Dynamical electron correlation in two-dimensional Fe_nGeTe₂ (n=3, 4, 5) magnets

The Fe_nGeTe₂ (n=3, 4, 5) family of two-dimensional magnets has attracted a lot of attention recently as they exhibit high temperature ferromagnetism along with complex temperature dependent magnetization and structural reconstructions, skyrmionic features etc. The complexity is enriched due to the presence of electron correlation and intricate magnetic interactions, where systematic theoretical studies are inadequate to have a consensus. In this work, we have employed first-principles calculations to have a systematic study of this family using (i) standard density functional theory (DFT), (ii) static electron correlation (DFT+U) and (iii) dynamic electron correlation effect (DFT+DMFT) methods. Moreover, complex structural aspects in Fe₅GeTe₂ have been considered in connection to experimental observations.

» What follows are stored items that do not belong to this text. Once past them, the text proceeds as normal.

Simulation summary

Crystal & Space group & System & Theory & Remark & Result \\
\hline
Zn_i in a-SiN:H ([H] = 20 at.%) & - & charge 0, mean over cells' lowest sites & DFT (r2SCAN) & the glass is a bond-switching model; the guest binds to a flaw of the glass in some cells & atoms-in-molecules (AIM) charge on Zn 0.99 e; total spin moment of the cell 0 Bohr magnetons \\
ZnO (zinc oxide) & - & S–vacancy complex (SO–VO), charge +2, atom: Zn with 2 O at 1.87 Å and 1 S at 2.21 Å, 2.2 Å from the defect & DFT (r2SCAN) & - & QTAIM atomic charge of Zn in the ground state 1.11 e; defect-induced change in the Bader charge on zinc -0.16 e \\
bare amorphous InGaZnO4 & - & surface Zn atom (bonded to 3 O, and to O of the adsorbate; 1.8 Å below the adsorbate-free surface's top heavy atom) beside intact adsorbed dicobalt hexacarbonyl tert-butylacetylene, coverage 0.86 per nm² & r2SCAN on r2SCAN+rVV10 geometries & one small patch, and a learned potential made the glass & Q_Bader of Zn (ground state) 1.30 e; Bader atomic charge q(Zn) in the core-hole final state, hole charge counted 1.89 e \\
single Zn atom on free-standing ML 1T-HfS2 with a top-bottom S vacancy pair at the shortest possible separation & - & where it lands & r2SCAN+rVV10 & - & atoms-in-molecules (AIM) charge on Zn -0.10 e; distance of closest approach between Zn and Hf atoms 2.75 Å \\
hydroxylated monoclinic HfO2(-111), with 2.3 terminal OH and 2.3 bridging OH per nm² & - & Zn atom (in C2H5Zn; bonded to C, and to 2 O of the surface) of the adsorbed product of the step O-H* + ZnEt2 → O-ZnEt* + C2H6, coverage 0.76 per nm² & r2SCAN on r2SCAN+rVV10 geometries & the product may have lower forms & Q_Bader of Zn (ground state) 1.01 e; Bader atomic charge q(Zn) in the core-hole final state, hole charge counted 1.58 e; number of electrons gained by the adsorbate on core-hole formation from Bader analysis, which overestimates the charge transfer 0.23 \\
hydroxylated α-Al2O3(0001), with 15.3 bridging OH per nm² & - & Zn atom (in C2H5Zn; bonded to C, and to 3 O of the surface) of the adsorbed product of the step O-H* + ZnEt2 → O-ZnEt* + C2H6, coverage 0.73 per nm² & r2SCAN on r2SCAN+rVV10 geometries & the product may have lower forms & Q_Bader of Zn (ground state) 1.03 e; Bader atomic charge q(Zn) in the core-hole final state, hole charge counted 1.61 e; number of electrons gained by the adsorbate on core-hole formation from Bader analysis, which overestimates the charge transfer 0.21 \\
HfN (hafnium nitride) & Fm-3m, #225 & Zn diffusion by exchange with a vacancy, on N's site, paired with a vacancy of N & DFT (r2SCAN) & - & QTAIM (Bader) net atomic charge of Zn at the saddle point -1.23 e; local magnetic moment on Zn in the transition state 0.0 Bohr magnetons; relaxation volume at the saddle point 16.2 Å3; nearest zinc-hafnium distance at the transition state 2.21 Å \\
added Zn atom in a-Al2O3 & - & charge +2, mean over cells & DFT (r2SCAN) & a learned potential made the glass & Bader charge of zinc (Zn) at the beginning of the diffusion hop 1.33 e; net spin moment at the start of migration 0 Bohr magnetons; d_min(Zn–X), X = any atom, migration initial state 1.91 Å; deformation energy of the glass, initial site of the hop 2.62 eV \\
single Zn atom on free-standing ML 1T-PtSe2 with a top-bottom Se vacancy pair at the shortest possible separation & - & where it lands & r2SCAN+rVV10 & - & atoms-in-molecules (AIM) charge on Zn 0.58 e; Hirshfeld moment on Zn 0.00 Bohr magnetons; total spin moment of the cell 0 Bohr magnetons; distance of closest approach between Zn and Pt atoms 2.39 Å \\
clean RuAl(110) & - & Zn atom (in CH3Zn; bonded to C, and to 2 Ru of the surface) of reacted ZnMe2 (split into CH3Zn (on Ru) and CH3 (on Al and Ru)), coverage 1.00 per nm² & r2SCAN on r2SCAN+rVV10 geometries & other products may be lower & Q_Bader of Zn (ground state) 0.42 e; Bader atomic charge q(Zn) in the core-hole final state, hole charge counted 0.71 e; number of electrons gained by the adsorbate on core-hole formation from Bader analysis, which overestimates the charge transfer 0.77 \\
adsorbate-free CoSi2(111) cut to expose an intact Si-Co-Si sandwich layer & - & Zn atom (in C2H5Zn; bonded to C, and to 3 Si and 2 Co of the surface) of reacted ZnEt2 (split into C2H5Zn (on Co and Si) and C2H5 (on Si)), coverage 0.91 per nm² & r2SCAN on r2SCAN+rVV10 geometries & other products may be lower & Q_Bader of Zn (ground state) 0.55 e; Bader atomic charge q(Zn) in the core-hole final state, hole charge counted 0.93 e; number of electrons gained by the adsorbate on core-hole formation from Bader analysis, which overestimates the charge transfer 0.67 \\
individual Zn atom on a free-standing 1H-WS2 membrane with a defect cut from its upper face by removing one W and three S atoms bonded to it & - & where it lands from above & r2SCAN+rVV10 & - & atoms-in-molecules (AIM) charge on Zn 0.55 e; Hirshfeld moment on Zn 0.00 Bohr magnetons; total spin moment of the cell 0 Bohr magnetons; distance of closest approach between Zn and S atoms 2.30 Å; distance of closest approach between Zn and W atoms 2.73 Å \\
added Zn atom in a-LaAlO3 & - & charge +2, mean over cells & DFT (r2SCAN) & a learned potential made the glass & Bader charge of zinc (Zn) at the beginning of the diffusion hop 1.28 e; net spin moment at the start of migration 0 Bohr magnetons; d_min(Zn–X), X = any atom, migration initial state 1.92 Å; deformation energy of the glass, initial site of the hop 3.63 eV \\
one Zn atom on free-standing monolayer h-BN with a single B vacancy whose 3 rim atoms are replaced by O & - & where it lands & r2SCAN+rVV10 & - & atoms-in-molecules (AIM) charge on Zn 0.03 e; Hirshfeld moment on Zn 0.00 Bohr magnetons; total spin moment of the cell 0 Bohr magnetons; distance of closest approach between Zn and O atoms 3.18 Å \\
Mo & Im-3m, #229 & substitutional Zn solute on the Mo site at a coherent (112) twin boundary & DFT (r2SCAN) & - & Q_Bader(Zn), site nearest the fault plane -0.17 e; d_min(Zn–X) at the site nearest the fault plane, X = any neighboring atom 2.747 Å; Bader charge of Zn far from the fault -0.14 e; distance between Zn and its closest neighboring atom, far from the fault 2.753 Å; relaxation volume far from the fault -1.6 Å3 \\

Our results show that DFT+DMFT is the most accurate method to correctly reproduce the magnetic interactions and experimentally observed transition temperatures. Moreover, Monte Carlo simulations reveal peculiar magnetic structures at low temperature. The inaccurate values of structural parameters, magnetic moments and exchange interactions obtained from DFT+U make this method inapplicable for the FGT family.